> **PROBLEM DETAILS**: Find the line that contains "functional: r2SCAN+U" in the entries below. Output it and each later line exactly, and nothing else.

= = = = =

DFT results

With DFT-r2SCAN, we obtain for La2Pt3Ge4Si (P-4m2) a ρλ figure of merit along the worst transport axis of 32.3 ×10⁻¹⁶ Ω m².
Calculations on Ca3Pd4Zn4 (Immm) with DFT-r2SCAN yield a ρλ figure of merit along the worst transport axis of 21.5 ×10⁻¹⁶ Ω m².
Calculations on K4AmNb5O15 (C2/m) with DFT-r2SCAN yield a ρλ figure of merit along the worst transport axis of 40.4 ×10⁻¹⁶ Ω m² and a spin polarization P of the electric current of -48 %.
Calculations on CoIrTe6 (R-3) with DFT-r2SCAN yield a ρλ figure of merit along the worst transport axis of 30.7 ×10⁻¹⁶ Ω m².
Calculations on TaNbRuRh (I-4m2) with DFT-r2SCAN yield a ρλ figure of merit along the worst transport axis of 6.82 ×10⁻¹⁶ Ω m².
With DFT-r2SCAN, we obtain for NpCuAs2 (P4/nmm) a ρλ figure of merit along the worst transport axis of 339 ×10⁻¹⁶ Ω m².
With DFT-r2SCAN, we obtain for Nb10Ge7 (P-31m) a ρλ figure of merit along the worst transport axis of 23.4 ×10⁻¹⁶ Ω m².
With DFT-r2SCAN, we obtain for TiNi6Ge (P4/mmm) a ρλ figure of merit along the worst transport axis of 31.6 ×10⁻¹⁶ Ω m².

Simulation summary

compound; space group; case; theory; result; experiment
tetragonal Sc2CoZn; P4/mmm; -; DFT (r2SCAN); ΔH_f -0.38 eV/atom; -
CuGa2AsTe2; I-4m2; -; r2SCAN+rVV10; "elastic shear modulus 33 GPa; tensile modulus 84 GPa"; -
trigonal SrAlIO6(11-24) slab; P-31c; -; DFT (r2SCAN); γ_surf 1.14 J/m2; -
Li8PtO6; R-3; -; hybrid DFT (HSE06); "calculated min. direct gap 4.02 eV; bandgap calculated with spin–orbit coupling (SOC) 4.01 eV"; -
α-aluminum oxide; -; -; the RPA on formation and cohesion (on r2SCAN's orbitals); "E_coh (RPA) 6.17 eV/atom; RPA energy of formation ΔE_f -3.41 eV/atom"; cohesive energy = 3052 kJ/mol, or 6.326 eV per atom (α, 0 K, from formation enthalpies), formation enthalpy = -1669.8 kJ/mol, or -3.4613 eV/atom (α, 298 K)
tetragonal zircon BiVO4; I41/amd; (101) surface; DFT (r2SCAN); γ_surf 0.46 J/m2; -
Mn2FeSi; F-43m; (100) surface; DFT (r2SCAN); γ_surf 2.13 J/m2; -
MgZn3Se4; I-42m; -; hybrid DFT (HSE06); calculated min. direct gap 2.68 eV; -
orthorhombic KGe2N3(110) slab; Cmc21; -; DFT (r2SCAN); γ_surf 0.91 J/m2; -
NiFeO(PO4); Pnma; -; DFT (r2SCAN); ΔH_f -1.93 eV/atom; -
cotunnite-type barium bromochloride; -; -; r2SCAN+rVV10; "elastic shear modulus 7 GPa; tensile modulus 20 GPa"; -
cubic RhZn7; Fm-3m; -; DFT (r2SCAN); compression modulus 124 GPa; -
Compound; Symmetry; System; experimental value; Functional; Work function [eV]
Fe7Ni2; P-3m1; (01-11) surface; -; r2SCAN; 3.84
W2Nb3Ta8; P-1, triclinic; (1 1 -3) surface plane; -; r2SCAN; 4.76
CdHo2Ge2; P4/mbm, tetragonal; (1 1 0) surface plane; -; r2SCAN; 3.77
Mn5Ga; Cmmm; (041) surface; -; r2SCAN; 3.82
PtTi6Sb; Pm-3, cubic; (2 0 1) surface plane; -; PBEsol; 3.99
V5TiC4; C2/m, monoclinic; (1 0 0) surface plane; -; PBEsol; 4.40
C49 HfSi2; -; (1 3 1) surface plane; HfSi2 (Cmcm): work function 4.51 eV (298 K); PBEsol; 4.39
In3Y7N2; Cmmm, orthorhombic; (0 1 0) surface plane; -; r2SCAN; 3.20
Ti6ON; P-31c, trigonal; (10-10) surface plane; -; r2SCAN; 3.17
Co3Ti2Zr; P4/mmm, tetragonal; (1 1 0) surface plane; -; r2SCAN; 4.00
Pd5Te2; C2/m, monoclinic; (0 1 0) surface plane; -; r2SCAN; 4.78
Cu2PtSc; P4/mmm, tetragonal; (1 1 1) surface plane; -; r2SCAN; 4.17
fcc Th; -; (1 1 1) surface plane; Th (Fm-3m): work function 3.38 eV (thermionic); r2SCAN+D4; 3.52
CuNi2Ca4C5; C2/m, monoclinic; (1 1 1) surface plane, spin-restricted; -; r2SCAN; 2.39
Ni9Mg2La; R-3m, rhombohedral; (11-26) surface plane; -; r2SCAN; 3.82
Mn2ErGe2; I4/mmm, tetragonal; (1 1 2) surface plane; -; r2SCAN+rVV10; 4.30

Task: estimate the PBE0@PBE result for MgZn₃O₄ in No. 8 (+1.5% biaxial strain in the (001) plane).
Answer: calculated smallest direct gap 3.635 eV
Measurements on Mg0.25Zn0.75O (alloy, wurtzite, P63mc) find a band gap of 3.8 eV (film, 300 K, optical absorption).

Q: What does DFT (PBE) give for SiSe2 in P6222?
A: The calculated smallest direct gap is 0.794 eV.

Task: estimate the HSE06@PBE result for cubic calcium hafnate (at 12 GPa).
Answer: calculated smallest direct gap 5.939 eV

Q: What does B3PW91 give for Ge₇Si in No. 156?
A: The calculated smallest direct gap is 0.965 eV.

Task: estimate the hybrid DFT (HSE06) result for α-tungsten trioxide in No. 130.
Answer: calculated smallest direct gap 2.166 eV
Experiment gives WO3 (P21/c) a smallest direct gap of 3.5 eV (direct optical gap, photoelectrochemical).

Task: estimate the GW (G0W0 from LDA) result for tetragonal hafnium oxide (+1.5% biaxial strain in the (001) plane, other dimensions held).
Answer: calculated smallest direct gap 6.376 eV
When unstrained HfO2 (monoclinic, P21/c) is measured, the smallest direct gap is 5.61 eV (powder, 300 K, diffuse reflectance).

Q: What does HSE06@PBE give for zirconium disulfide in No. 137?
A: The calculated smallest direct gap is 1.980 eV.

Task: estimate the HSE06+D3(BJ) result for Al6P2NAs3 in P31m (on the lattice of Ga6P2NAs3).
Answer: calculated smallest direct gap 1.355 eV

Computed values

Ba4ZnSi3 in Pmm2, (001) surface
functional: r2SCAN meta-GGA
surface energy: 0.24 J/m²

K3SbS4(310) surface in I-43m
functional: r2SCAN meta-GGA
remark: perhaps lowered by a distortion
surface energy: 0.40 J/m²

TiSn2O6 in P42/mnm, (210) surface
functional: r2SCAN meta-GGA
remark: may be polar
surface energy: 1.40 J/m²

Al3FeLu2(10-11) surface in R-3m
functional: r2SCAN meta-GGA
surface energy: 1.58 J/m²

Ti2K2O5(111) surface in C2/m
functional: r2SCAN meta-GGA
surface energy: 0.55 J/m²

CaLiSb(210) surface in Pnma
functional: r2SCAN+rVV10
surface energy: 0.78 J/m²

BeZnSi2N4(101) surface in I-4
functional: r2SCAN meta-GGA
remark: may be polar
surface energy: 3.00 J/m²

BaHfB2O6(0001) surface in R-3c
functional: r2SCAN meta-GGA
surface energy: 0.73 J/m²

Fe3MnZr2(11-22) surface in P63/mmc
functional: r2SCAN meta-GGA
surface energy: 2.23 J/m²

H3OI(0001) surface in R3m
functional: r2SCAN+rVV10
surface energy: 0.16 J/m²

AlYSe3(101) surface in Pm
functional: r2SCAN+rVV10
surface energy: 0.52 J/m²

BeMgSi2P4(100) surface in I-4
functional: r2SCAN+rVV10
surface energy: 1.09 J/m²

BaSrTi2O6 in P4/mmm, (101) surface
functional: r2SCAN+U
surface energy: 1.25 J/m²

Sc6BiS4(131) surface in Cmcm
functional: r2SCAN meta-GGA
remark: perhaps lowered by a distortion
surface energy: 0.82 J/m²

C2Te2F6(021) surface in P21/c
functional: r2SCAN+D4
surface energy: 0.09 J/m²

cubic Laves phase Mg2Th(211) surface
functional: r2SCAN meta-GGA
surface energy: 1.05 J/m²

= = = = =

> **RESPONSE**:
functional: r2SCAN+U
surface energy: 1.25 J/m²

Sc6BiS4(131) surface in Cmcm
functional: r2SCAN meta-GGA
remark: perhaps lowered by a distortion
surface energy: 0.82 J/m²

C2Te2F6(021) surface in P21/c
functional: r2SCAN+D4
surface energy: 0.09 J/m²

cubic Laves phase Mg2Th(211) surface
functional: r2SCAN meta-GGA
surface energy: 1.05 J/m²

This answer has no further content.